DeMarcus Cousins trade
For most of last week, the national sports media slammed the Sacramento Kings for trading the man-child otherwise known as DeMarcus Cousins.
Arguably the best big man in the NBA, and easily the Kings’ best player, Cousins’ trade to the New Orleans Pelicans was a move the Kings had to make and should have made long ago.
Four teams passed on Cousins before the Kings drafted him in 2010 and that reality was still in play last week.
So what happened in the Cousins trade was the acknowledgment that Cousins as “The Franchise” was never going to work.
Not only was it never going to work, but Cousins had depleted his own market value to the extent that the Kings were never, ever going to get value in return for him.
But to their credit, the Kings chose not to embrace an even scarier proposition more years of losing seasons while Cousins put up big numbers.

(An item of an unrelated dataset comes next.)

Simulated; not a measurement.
{"formula": "SmScO3", "space_group": "Pnma", "property": "formation and cohesive energy", "units": {"formation energy": "eV per atom"}, "notes": ["The measured volume is a single paper's, mostly at room temperature, and other papers' can differ from it by 1 or 2%.", "These energies are for 0 K, without zero-point motion, and without spin–orbit coupling unless their method names it.", "The starting structure is a measured one from the Crystallography Open Database, with 20 atoms in the primitive cell.", "Our PAW files hold the 4f electrons of Sm in the core, as those of a trivalent ion, so its 4f moments and levels are left out unless a method treats that shell by name.", "A method without structure_from relaxed the crystal itself. Its time sums all of its runs on this crystal, with any search of magnetic orders. A method with structure_from starts from that ground state, whose runs its time leaves out, and so does one with relaxed_again_from, which then relaxes the crystal by its own method. Runs on elements and free atoms, which many crystals share, are mostly left out too. Machines differ, so like runs' times can differ severalfold. K-points are counted before symmetry."], "calculated": {"the local density approximation": [{"method": "LDA", "program": "our DFT code", "notes": ["Its PAW files were made for PBE, and in tests two programs' LDA formation energies typically differed by 0.01 eV per atom, and by 0.02 in oxides."], "values": {"formation energy": -3.873}, "volume_above_measured_percent": -4.5, "vCPU_hours": 0.077, "longest_run": "Our DFT code, LDA relaxation (20 atoms, 36 k-points, 7 steps): 26 s on 4 vCPUs (AMD EPYC)"}], "GGAs": [{"method": "BLYP", "program": "our DFT code", "values": {"formation energy": -3.63}, "volume_above_measured_percent": 4.8, "vCPU_hours": 0.09, "longest_run": "Our DFT code, BLYP relaxation (20 atoms, 36 k-points, 8 steps): 33 s on 4 vCPUs (AMD EPYC)"}, {"method": "PBE", "program": "VASP 6.6.1", "values": {"formation energy": -3.492}, "volume_above_measured_percent": 1.8}, {"method": "PBE", "program": "our DFT code", "values": {"formation energy": -3.485}, "volume_above_measured_percent": 1.8, "vCPU_hours": 0.12, "longest_run": "Our DFT code, PBE relaxation (20 atoms, 36 k-points, 7 steps): 28 s on 4 vCPUs (AMD EPYC)"}, {"method": "PBEsol", "program": "our DFT code", "values": {"formation energy": -3.588}, "volume_above_measured_percent": -1.8, "vCPU_hours": 0.073, "longest_run": "Our DFT code, PBEsol relaxation (20 atoms, 36 k-points, 6 steps): 23 s on 4 vCPUs (AMD EPYC)"}, {"method": "PBEsol", "program": "VASP 6.6.1", "values": {"formation energy": -3.6}, "volume_above_measured_percent": -1.8}, {"method": "revPBE", "program": "our DFT code", "values": {"formation energy": -3.319}, "volume_above_measured_percent": 3.8, "vCPU_hours": 0.099, "longest_run": "Our DFT code, revPBE relaxation (20 atoms, 36 k-points, 7 steps): 30 s on 4 vCPUs (AMD EPYC)", "notes_on_the_results": {"notes": ["Its formation energy is from rhombohedral Sm (space group R-3m), hcp Sc (space group P6_3/mmc, ferromagnetic in revPBE, unlike the real metal) and O₂ molecules."]}}, {"method": "RPBE", "program": "our DFT code", "values": {"formation energy": -3.301}, "volume_above_measured_percent": 4.5, "vCPU_hours": 0.087, "longest_run": "Our DFT code, RPBE relaxation (20 atoms, 36 k-points, 7 steps): 30 s on 4 vCPUs (AMD EPYC)", "notes_on_the_results": {"notes": ["Its formation energy is from rhombohedral Sm (space group R-3m), hcp Sc (space group P6_3/mmc, ferromagnetic in RPBE, unlike the real metal) and O₂ molecules."]}}], "GGAs with dispersion forces": [{"method": "BEEF-vdW", "program": "VASP 6.6.1", "values": {"formation energy": -3.543}, "volume_above_measured_percent": 2.7, "notes_on_the_results": {"notes": ["Its formation energy is from rhombohedral Sm (space group R-3m), hcp Sc (space group P6_3/mmc, ferromagnetic in BEEF-vdW, unlike the real metal) and O₂ molecules."]}}, {"method": "optB86b-vdW", "program": "VASP 6.6.1", "values": {"formation energy": -3.729}, "volume_above_measured_percent": -0.3}, {"method": "optB88-vdW", "program": "VASP 6.6.1", "values": {"formation energy": -3.82}, "volume_above_measured_percent": 0.7}, {"method": "PBE+D3", "program": "our DFT code", "values": {"formation energy": -3.586}, "volume_above_measured_percent": -0.2, "vCPU_hours": 0.089, "longest_run": "Our DFT code, PBE+D3 relaxation (20 atoms, 36 k-points, 7 steps): 29 s on 4 vCPUs (AMD EPYC)"}, {"method": "rev-vdW-DF2", "program": "VASP 6.6.1", "values": {"formation energy": -3.714}, "volume_above_measured_percent": -0.1}, {"method": "revPBE+D3", "program": "our DFT code", "values": {"formation energy": -3.516}, "volume_above_measured_percent": -0.2, "vCPU_hours": 0.078, "longest_run": "Our DFT code, revPBE+D3 relaxation (20 atoms, 36 k-points, 7 steps): 29 s on 4 vCPUs (AMD EPYC)"}, {"method": "rVV10", "program": "VASP 6.6.1", "values": {"formation energy": -3.728}, "volume_above_measured_percent": 2.7}, {"method": "vdW-DF-cx", "program": "VASP 6.6.1", "values": {"formation energy": -3.674}, "volume_above_measured_percent": -1.2}, {"method": "vdW-DF2", "program": "VASP 6.6.1", "values": {"formation energy": -3.856}, "volume_above_measured_percent": 6.4}, {"method": "vdW-DF3-opt2", "program": "VASP 6.6.1", "values": {"formation energy": -3.751}, "volume_above_measured_percent": -0.5}], "meta-GGAs": [{"method": "LAK", "program": "VASP 6.6.1", "values": {"formation energy": -3.806}, "volume_above_measured_percent": 2.4, "notes_on_the_results": {"notes": ["Its formation energy is from rhombohedral Sm (space group R-3m, with weak antiferromagnetic 5d moments in LAK), hcp Sc (space group P6_3/mmc, ferromagnetic in LAK, unlike the real metal) and O₂ molecules."]}}, {"method": "MS2", "program": "VASP 6.6.1", "values": {"formation energy": -3.612}, "volume_above_measured_percent": -0.9, "notes_on_the_results": {"notes": ["Its formation energy is from rhombohedral Sm (space group R-3m), hcp Sc (space group P6_3/mmc, ferromagnetic in MS2, unlike the real metal) and O₂ molecules."]}}, {"method": "revTPSS", "program": "VASP 6.6.1", "notes": ["In our tests this functional took one or more elements, which it isn't run on, to energies that seem too low by over 0.1 eV per atom. A compound could do the same."], "values": {"formation energy": -3.565}, "volume_above_measured_percent": 0.2}, {"method": "r²SCAN", "program": "our DFT code", "values": {}, "volume_above_measured_percent": -0.2, "vCPU_hours": 0.12, "longest_run": "Our DFT code, r²SCAN single point (20 atoms, 150 k-points): 26 s on 4 vCPUs (Intel Xeon Platinum 8375C)", "notes_on_the_results": {"notes": ["Its formation energy is from rhombohedral Sm (space group R-3m), hcp Sc (space group P6_3/mmc, ferromagnetic in r²SCAN, unlike the real metal; the moments lower it by about 40 meV per atom) and O₂ molecules."]}}, {"method": "r²SCAN", "program": "VASP 6.6.1", "values": {}, "volume_above_measured_percent": -0.1, "notes_on_the_results": {"notes": ["Its formation energy is from rhombohedral Sm (space group R-3m), hcp Sc (space group P6_3/mmc, ferromagnetic in r²SCAN, unlike the real metal; the moments lower it by about 40 meV per atom) and O₂ molecules."]}}, {"method": "r²SCAN+D3", "program": "our DFT code", "values": {}, "volume_above_measured_percent": -1.1, "vCPU_hours": 0.11, "longest_run": "Our DFT code, r²SCAN+D3 single point (20 atoms, 150 k-points): 21 s on 4 vCPUs (AMD EPYC)", "notes_on_the_results": {"notes": ["Its formation energy is from rhombohedral Sm (space group R-3m), hcp Sc (space group P6_3/mmc, ferromagnetic in r²SCAN+D3, unlike the real metal; the moments lower it by about 40 meV per atom) and O₂ molecules."]}}, {"method": "r²SCAN+D4", "program": "our DFT code", "values": {}, "volume_above_measured_percent": -0.9, "vCPU_hours": 0.093, "longest_run": "Our DFT code, r²SCAN+D4 single point (20 atoms, 150 k-points): 23 s on 4 vCPUs (AMD EPYC)", "notes_on_the_results": {"notes": ["Its formation energy is from rhombohedral Sm (space group R-3m), hcp Sc (space group P6_3/mmc, ferromagnetic in r²SCAN+D4, unlike the real metal; the moments lower it by about 40 meV per atom) and O₂ molecules."]}}, {"method": "r²SCAN+rVV10", "program": "our DFT code", "values": {}, "volume_above_measured_percent": -1.0, "vCPU_hours": 0.14, "longest_run": "Our DFT code, r²SCAN+rVV10 single point (20 atoms, 150 k-points): 12 s on 16 vCPUs (Intel Xeon)", "notes_on_the_results": {"notes": ["Its formation energy is from rhombohedral Sm (space group R-3m), hcp Sc (space group P6_3/mmc, ferromagnetic in r²SCAN+rVV10, unlike the real metal; the moments lower it by about 40 meV per atom) and O₂ molecules."]}}, {"method": "SCAN", "program": "VASP 6.6.1", "values": {"formation energy": -3.855}, "volume_above_measured_percent": -0.9, "notes_on_the_results": {"notes": ["Its formation energy is from rhombohedral Sm (space group R-3m), hcp Sc (space group P6_3/mmc, ferromagnetic in SCAN, unlike the real metal) and O₂ molecules."]}}], "hybrid functionals": [{"method": "B3LYP", "program": "our DFT code", "values": {"formation energy": -3.841}, "volume_above_measured_percent": 2.2, "vCPU_hours": 0.93, "longest_run": "Our DFT code, B3LYP relaxation (20 atoms, 18 k-points, 6 steps): 2.6 min on 16 vCPUs (AMD EPYC)", "notes_on_the_results": {"notes": ["Its formation energy is from rhombohedral Sm (space group R-3m), hcp Sc (space group P6_3/mmc, ferromagnetic in the lowest state that our search found in B3LYP, unlike the real metal) and O₂ molecules."]}}, {"method": "HSE06", "program": "our DFT code", "values": {}, "volume_above_measured_percent": -0.5, "vCPU_hours": 0.89, "longest_run": "Our DFT code, HSE06 relaxation (20 atoms, 18 k-points, 6 steps): 2.6 min on 16 vCPUs (AMD EPYC)", "notes_on_the_results": {"notes": ["Its formation energy is from rhombohedral Sm (space group R-3m), hcp Sc (space group P6_3/mmc, ferromagnetic in the lowest state that our search found in HSE06, unlike the real metal; the moments lower it by about 60 meV per atom) and O₂ molecules."]}}, {"method": "HSE06+D3", "program": "our DFT code", "values": {"formation energy": -3.778}, "volume_above_measured_percent": -3.1, "vCPU_hours": 1.2, "longest_run": "Our DFT code, HSE06+D3 relaxation (20 atoms, 18 k-points, 6 steps): 3.2 min on 16 vCPUs (Intel Xeon)", "notes_on_the_results": {"notes": ["Its formation energy is from rhombohedral Sm (space group R-3m), hcp Sc (space group P6_3/mmc, ferromagnetic in the lowest state that our search found in HSE06+D3, unlike the real metal; the moments lower it by about 60 meV per atom) and O₂ molecules."]}}, {"method": "HSEsol", "program": "our DFT code", "values": {"formation energy": -3.769}, "volume_above_measured_percent": -2.8, "vCPU_hours": 1.2, "longest_run": "Our DFT code, HSEsol relaxation (20 atoms, 18 k-points, 6 steps): 3.6 min on 16 vCPUs (Intel Xeon)", "notes_on_the_results": {"notes": ["Its formation energy is from rhombohedral Sm (space group R-3m), hcp Sc (space group P6_3/mmc, ferromagnetic in the lowest state that our search found in HSEsol, unlike the real metal) and O₂ molecules."]}}, {"method": "PBE0", "program": "our DFT code", "values": {}, "volume_above_measured_percent": -0.5, "vCPU_hours": 2.6, "longest_run": "Our DFT code, PBE0 relaxation (20 atoms, 18 k-points, 6 steps): 8.9 min on 16 vCPUs (Intel Xeon)", "notes_on_the_results": {"notes": ["Its formation energy is from rhombohedral Sm (space group R-3m), hcp Sc (space group P6_3/mmc, ferromagnetic in the lowest state that our search found in PBE0, unlike the real metal) and O₂ molecules."]}}, {"method": "r²SCAN0", "program": "our DFT code", "values": {}, "volume_above_measured_percent": -1.3, "vCPU_hours": 1.3, "longest_run": "Our DFT code, r²SCAN0 relaxation (20 atoms, 18 k-points, 4 steps): 3.8 min on 16 vCPUs (AMD EPYC)", "notes_on_the_results": {"notes": ["Its formation energy is from rhombohedral Sm (space group R-3m), hcp Sc (space group P6_3/mmc, ferromagnetic in the lowest state that our search found in r²SCAN0, unlike the real metal) and O₂ molecules."]}}, {"method": "r²SCANh", "program": "our DFT code", "values": {}, "volume_above_measured_percent": -0.7, "vCPU_hours": 0.86, "longest_run": "Our DFT code, r²SCANh relaxation (20 atoms, 18 k-points, 4 steps): 2.2 min on 16 vCPUs (Intel Xeon)", "notes_on_the_results": {"notes": ["Its formation energy is from rhombohedral Sm (space group R-3m), hcp Sc (space group P6_3/mmc, ferromagnetic in the lowest state that our search found in r²SCANh, unlike the real metal; the moments lower it by about 75 meV per atom) and O₂ molecules."]}}]}, "without_a_value": [{"methods": ["HSE06 in VASP"], "why": "Our set-up doesn't run it."}, {"methods": ["AM05 in VASP"], "why": "It ran, and gave no value of this that we count. Its report says: Elemental O couldn't be calculated in AM05, so there is no formation energy."}, {"methods": ["r²SCAN in ABINIT"], "why": "Our set-up doesn't run it."}, {"methods": ["r²SCAN-L in VASP"], "why": "Our set-up doesn't run it."}, {"methods": ["OFR2 in VASP"], "why": "Our set-up doesn't run it."}]}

Did the Kings badly bobble the PR ball after Cousins was traded? Did the Serbian-born Divac shoot himself in the foot when he said he had better deal for Cousins when in fact he meant in his halting English that he had discussed deals that potentially could have been better but were never consummated? Also lost in the overheated commentary was the fact that the type of plodding, physical basketball that the Kings played with Cousins is out of style in an NBA ruled by speed and fluidity of movement.
Late last week, Cousins reportedly called Divac and Ranadive “cowards” for the way they handled his trade.